Paris (Oct. 17)
The International Conference for Jews in Arab States revealed here that Albert Attalah, a prominent Lebanese Jewish leader who was kidnapped last month in Beirut, is being detained in a Syrian prison under “particularly inhuman conditions.” The Conference, which is headed by the President of the French Senate, Alain Poher, says that “without the slightest doubt, it is obvious now that Mr. Attalah was kidnapped in Beirut in order to be taken and detained in Syria.”
According to reliable sources here, it seems that Attalah, who served as secretary general of the Council of Lebanese Jews, was suspected by the Syrians of having headed a Jewish network engaged in the rescue of Syrian Jews who wanted to flee the country. Attalah, who mysteriously disappeared from a central Beirut street on Sept. 8, was, according to these sources, kidnapped by Syrian agents. Syria has been trying for some time now to crush any Jewish attempt to help its small Jewish community flee abroad. According to the same sources, Attalah, had been drugged and taken across the Lebanese-Syrian border aboard a Syrian ambulance. He has since been detained in a prison belonging to the Syrian “Deuxieme Bureau,” Syria’s official intelligence service.

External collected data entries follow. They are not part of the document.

F19 0.00025 0.00065 -0.00043
F20 -0.00018 0.00089 -0.00068
F21 -0.00519 -0.00167 0.00515
F22 0.00000 -0.00075 0.00149
F23 0.00019 0.00021 -0.00143
F24 0.00076 -0.00268 -0.00309
F25 -0.00127 -0.00768 0.00843
F26 0.00024 0.00036 0.00092
F27 -0.00092 -0.00078 -0.00152
F28 0.00098 0.00027 0.00046
Mg1 -0.00042 -0.00250 0.00299
Mg2 -0.00018 -0.00115 0.00011
Mg3 0.00014 0.00030 0.00110
Mg4 -0.00041 0.00110 0.00290
Mg5 0.00051 -0.00008 0.00275
Mg6 0.00003 -0.00004 0.00006
Mg7 -0.00059 -0.00084 0.00269
Mg8 -0.00067 -0.00216 0.00333
Mg9 -0.00392 -0.00304 -0.00206
Mg10 0.00067 -0.00060 -0.00109
Sn1 0.04639 0.02907 -0.04891
Sn2 -0.00400 -0.00222 -0.00511
Sn3 0.00086 0.00317 0.00304
Sn4 0.00029 0.00016 0.00099
Sn5 0.00067 0.00477 0.00015
Sn6 -0.00107 0.00237 -0.00033
Sn7 0.02696 -0.03611 0.01599
Sn8 0.05091 -0.03863 -0.02711

O3 moved by -0.01500 0.00000 -0.00002; energy -92550.427633
O1 0.00013 0.00495 -0.00002
O2 -0.05477 -0.00541 -0.00260
O3 0.18340 -0.04238 -0.05867
O4 0.00020 0.00007 0.00098
F1 0.00019 0.00108 -0.00105
F2 0.00000 0.00035 0.00079
F3 0.00026 0.00033 0.00075
F4 0.00021 0.00008 0.00172
F5 -0.00010 -0.00025 0.00054
F6 -0.00113 -0.00052 0.00064
F7 0.00010 -0.00042 0.00069
F8 -0.00038 0.00010 0.00131
F9 0.00022 -0.00057 0.00107
F10 -0.00980 -0.00677 -0.00577
F11 -0.00189 -0.00555 0.00792
F12 0.00018 0.00236 -0.00172
F13 0.00009 0.00048 -0.00091
F14 0.00021 0.00027 -0.00058
F15 0.00010 0.00000 -0.00002
F16 -0.00019 -0.00284 0.00056
F17 -0.00038 0.00024 0.00092
F18 0.00064 -0.00017 0.00428
F19 0.00012 -0.00021 0.00083
F20 0.00021 -0.00041 0.00085
F21 0.00485 0.00222 -0.00464
F22 -0.00076 0.00089 -0.00119
F23 -0.00029 0.00003 0.00133
F24 -0.00114 0.00240 0.00299
F25 0.00157 0.00639 -0.00845
F26 -0.00024 -0.00098 -0.00174
F27 0.00049 0.00146 0.00144
F28 -0.00041 0.00000 -0.00104
Mg1 0.00048 0.00087 -0.00252
Mg2 -0.00017 0.00021 -0.00148
Mg3 0.00011 -0.00010 -0.00128
Mg4 0.00028 -0.00058 -0.00259
Mg5 -0.00079 -0.00034 -0.00214
Mg6 -0.00004 0.00024 -0.00162
Mg7 0.00018 0.00109 -0.00160
Mg8 0.00010 0.00233 -0.00256
Mg9 0.00323 0.00142 0.00287
Mg10 -0.00077 0.00103 0.00081
Sn1 -0.04443 -0.02745 0.04525
Sn2 0.00422 0.00185 0.00579
Sn3 -0.00090 -0.00291 -0.00233
Sn4 0.00026 -0.00152 0.00047
Sn5 -0.00122 -0.00606 0.00084
Sn6 0.00039 -0.00363 0.00224
Sn7 -0.02717 0.03453 -0.01326
Sn8 -0.05543 0.04190 0.03191

O3 moved by 0.00006 0.01500 0.00000; energy -92550.427794
O1 -0.00524 0.01007 -0.00082
O2 -0.00388 -0.01383 0.00500
O3 0.03909 -0.16040 0.08482
O4 0.00030 -0.00022 -0.00191
F1 0.00336 0.01025 0.00026
F2 -0.00004 -0.00100 -0.00072
F3 0.00017 -0.00096 -0.00042
F4 0.00007 -0.00053 -0.00116
F5 -0.00010 -0.00031 -0.00139
F6 0.00047 0.00113 -0.00295
F7 -0.00015 0.00050 0.00052
F8 0.00002 -0.00107 -0.00098
F9 -0.00020 -0.00111 -0.00115
F10 -0.00696 -0.01587 -0.00207
F11 0.00564 -0.00525 -0.00549
F12 -0.00250 0.00777 -0.00032
F13 -0.00179 -0.00063 0.00389
F14 -0.00031 0.00248 -0.00351
F15 0.00056 0.00243 0.00042
F16 -0.00036 0.00329 -0.00032
F17 -0.00021 0.00019 -0.00019
F18 -0.00046 -0.00002 -0.00386
F19 0.00016 0.00110 -0.00043
F20 -0.00006 0.00139 -0.00079
F21 -0.00426 -0.00750 0.00117
F22 0.00203 0.00655 0.00306
F23 0.00010 0.00026 -0.00139
F24 0.00018 0.00138 0.00331
F25 -0.00156 0.01081 -0.00599
F26 0.00457 0.00336 0.00630
F27 -0.00016 0.00059 0.00094
F28 -0.00030 0.00264 -0.00543
Mg1 0.00006 -0.00322 0.00288
Mg2 -0.00051 -0.00186 0.00021
Mg3 0.00017 0.00120 0.00164
Mg4 -0.00044 0.00179 0.00250
Mg5 0.00026 -0.00007 0.00298
Mg6 0.00023 0.00008 0.00032
Mg7 0.00020 0.00329 0.00117
Mg8 0.00000 0.00209 0.00376
Mg9 -0.00034 -0.00786 0.00069
Mg10 0.00065 -0.00453 -0.00304
Sn1 0.02765 0.05370 -0.05205
Sn2 -0.00313 0.00389 -0.01321
Sn3 -0.00132 -0.00294 -0.00082
Sn4 0.00026 -0.00495 0.00551
Sn5 0.00341 -0.01012 -0.00239
Sn6 -0.00083 -0.01633 0.00087
Sn7 -0.02497 0.08059 -0.03170
Sn8 -0.02949 0.04786 0.01227

O3 moved by -0.00006 -0.01500 0.00000; energy -92550.427800
O1 0.00561 -0.00797 -0.00040
O2 0.00343 0.01548 -0.00509
O3 -0.04141 0.16219 -0.08697
O4 0.00012 -0.00002 0.00166
F1 -0.00296 -0.00987 -0.00169
F2 0.00006 0.00080 0.00083
F3 0.00021 0.00085 0.00080
F4 0.00025 0.00035 0.00101
F5 0.00005 0.00022 0.00132
F6 -0.00053 -0.00089 0.00188
F7 0.00014 -0.00063 0.00009
F8 -0.00017 0.00139 0.00095
F9 0.00007 0.00060 0.00108
F10 0.00703 0.01536 0.00065
F11 -0.00634 0.00511 0.00428
F12 0.00314 -0.00673 -0.00014
F13 0.00198 0.00168 -0.00460
F14 -0.00026 -0.00183 0.00330
F15 -0.00016 -0.00167 0.00014
F16 0.00024 -0.00285 0.00030
F17 -0.00054 0.00050 0.00141
F18 0.00065 -0.00032 0.00376
F19 0.00021 -0.00065 0.00083
F20 0.00010 -0.00091 0.00096
F21 0.00385 0.00809 -0.00063
F22 -0.00278 -0.00644 -0.00279
F23 -0.00020 -0.00003 0.00129
F24 -0.00054 -0.00171 -0.00344
F25 0.00171 -0.01179 0.00566
F26 -0.00468 -0.00413 -0.00725
F27 -0.00028 0.00006 -0.00105
F28 0.00089 -0.00239 0.00491
Mg1 0.00001 0.00160 -0.00241
Mg2 0.00016 0.00091 -0.00157
Mg3 0.00008 -0.00100 -0.00182
Mg4 0.00031 -0.00127 -0.00218
Mg5 -0.00055 -0.00034 -0.00237
Mg6 -0.00025 0.00011 -0.00189
Mg7 -0.00062 -0.00303 -0.00005
Mg8 -0.00059 -0.00196 -0.00297
Mg9 -0.00032 0.00626 0.00013
Mg10 -0.00078 0.00497 0.00279
Sn1 -0.02448 -0.05236 0.04726
Sn2 0.00338 -0.00443 0.01369
Sn3 0.00129 0.00325 0.00154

Lebanese police investigations have finally managed to discover who kidnapped Attalah and where he is currently being detained. Though certain Lebanese political elements have pressed the government to make public its discoveries, Lebanon has up till now refused to do so in order not to worsen its relations with Syria. Jewish circles in Paris, which are now aware of Attalah’s fate, believe that he is held under particularly inhuman conditions in a prison on the outskirts of Damascus.
All foreign interventions on Attalah’s behalf–and there have been a number–have failed up till now to secure his release or even an improvement in the conditions of his detention. The International Conference for Jews in the Arab States also disclosed that 12 Syrian Jews, including four children are also being held by the Syrians on charges of having planned to flee the country. The Conference announced that these 12 people are also being held in particularly odious conditions though they have committed no crime according to Syrian law or constitution.